With the US moving firmly away from the rules-based multilateral trading system towards a new emphasis on bilateral wheeling and dealing aimed squarely at advancing American national interest, by hook or crook, the forthcoming Eleventh Ministerial Conference (MC11) of the World Trade Organization (WTO), due to take place in Buenos Aires, Argentina, from 10-13 December, assumes heightened importance.
Regular readers of this column will recall that after the failure of the Tenth Ministerial Conference (MC10), held in Nairobi in December 2015, to reaffirm the centrality of the Doha Development Agenda, I had summed up thus: “Having killed a development-oriented, genuinely multilateral, consensus-based process, a weakening but still powerful hegemon, the US, will seek to assert itself in the twilight of its ascendancy.” (“Message From Nairobi”, 21 December 2015, goo.gl/gkKySe).
Recall that this was my conclusion in the waning days of the Barack Obama presidency in the US—in other words, when the global hegemonic power was still under a president who, at least in theory, believed in global rules and institutions; under Donald Trump, who has averred the primacy of American interests over “globalism”, and favours pragmatic deal-making over institutional rules and niceties, it would be foolish to expect US trade negotiators to play nice in Buenos Aires.
The stakes for India are high. As an emerging power which is a spoke rather than a hub of overlapping preferential bilateral and plurilateral trade deals, India does not have the economic clout of China to go toe-to-toe with the US, and benefits enormously from the rules-based, consensus-driven approach of the WTO.
Outside of the Trans-Pacific Partnership (TPP)—rightly so, as I have argued—and on the fringes of the Chinese-led Regional Comprehensive Economic Partnership (RCEP), India has much to lose if the rules-based system collapses and devolves into a trade policy version of the “Gunfight at the O.K. Corral”, with Trump in the self-appointed role of the town marshal mixing it up with assorted outlaws and baddies, ready to shoot first and ask questions later.
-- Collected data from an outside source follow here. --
Crystal; Theory; Remark; Energy of formation from the elements [eV atom⁻¹]
(Lu2O3)0.473(Al2O3)0.345(SiO2)0.182 glass; ML-r2SCAN+rVV10; a learned potential made the glass; -3.48
amorphous Ba61Zr22In17 oxide; ML-r2SCAN+rVV10; a learned potential made the glass; -3.00
non-crystalline Al0.43Nb0.26Hf0.18Ba0.13O1.785; ML-r2SCAN+rVV10; a learned potential made the glass; -3.25
(B2O3)0.268(TeO2)0.465(In2O3)0.141(WO3)0.127 glass; ML-r2SCAN+rVV10; a learned potential made the glass; -1.89
(ZrO2)0.601(HfO2)0.208(Ta2O5)0.093(MgO)0.098 glass; ML-r2SCAN+rVV10; a learned potential made the glass; -3.51
amorphous B78P10Si12; ML-r2SCAN; a learned potential made the glass; 0.07
Si13Te5Se82 glass; ML-r2SCAN+rVV10; a learned potential made the glass; -0.08
(Bi2O3)0.412(ZrO2)0.473(Ga2O3)0.115 glass; ML-r2SCAN+rVV10; a learned potential made the glass; -2.21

Nor should anyone doubt that enforcer-in-chief Trump means what he says. Having already withdrawn from the TPP on the third full day of his presidency, now, in the crucial renegotiations of the North American Free Trade Agreement (Nafta), triggered by Trump, his chief trade negotiator, US trade representative Robert Lighthizer, has turned the screws on his Canadian and Mexican counterparts, credibly signalling that the US would rather torpedo Nafta than agree to a deal not in keeping with US interests.
None of this bodes well for a languorous tango in Buenos Aires for any of the US’ would-be dance partners.
To his credit, Suresh Prabhu, the new Union minister of commerce and industry, has been making all the right noises in the lead-up to MC11—striking a note of pragmatism and moderating expectations, while at the same time insisting that India will pursue its national economic interest and draw red lines where necessary. This tempered rhetoric—we will have to wait and see if it is matched by reality—is a refreshing contrast to the somewhat more dogmatic and less agile tone struck by his predecessor in the role, Nirmala Sitharaman.
Prabhu’s work in Buenos Aires is cut out for him. As reported in this newspaper on 25 November, the US apparently blocked attempts to agree on a draft ministerial declaration for MC11 which would have reaffirmed the centrality of the WTO in global trade liberalization as well as blocking reference to the Doha Development Agenda as a central goal of the WTO. There is, thus, a real possibility that the US will play spoiler and block any sort of meaningful ministerial declaration as the MC11 negotiations play out.
India’s best hope is that we can forge common cause with other emerging powers, possibly including China, who share a stake in the preservation, if not the enhancement, of the rules-based multilateral trade regime. Other potential allies are traditional “middle powers”, such as Canada, Australia, and a clutch of European countries, all of whom are highly open economies with a great deal to lose if multilateralism falters.
Yet, with the possible exception of China, none of these countries has the economic might to get into a full-fledged slugging match with the US, so America’s demands to remake the global political economy will need to be reckoned with—and even accommodated—to the extent possible without compromising the foundational principles of the WTO, which are the commitment to rules and to consensus.
But the demands of a combative and weary hegemon cannot be neglected or wished away. The recognition of that pragmatic reality should shape our negotiating strategy in Buenos Aires.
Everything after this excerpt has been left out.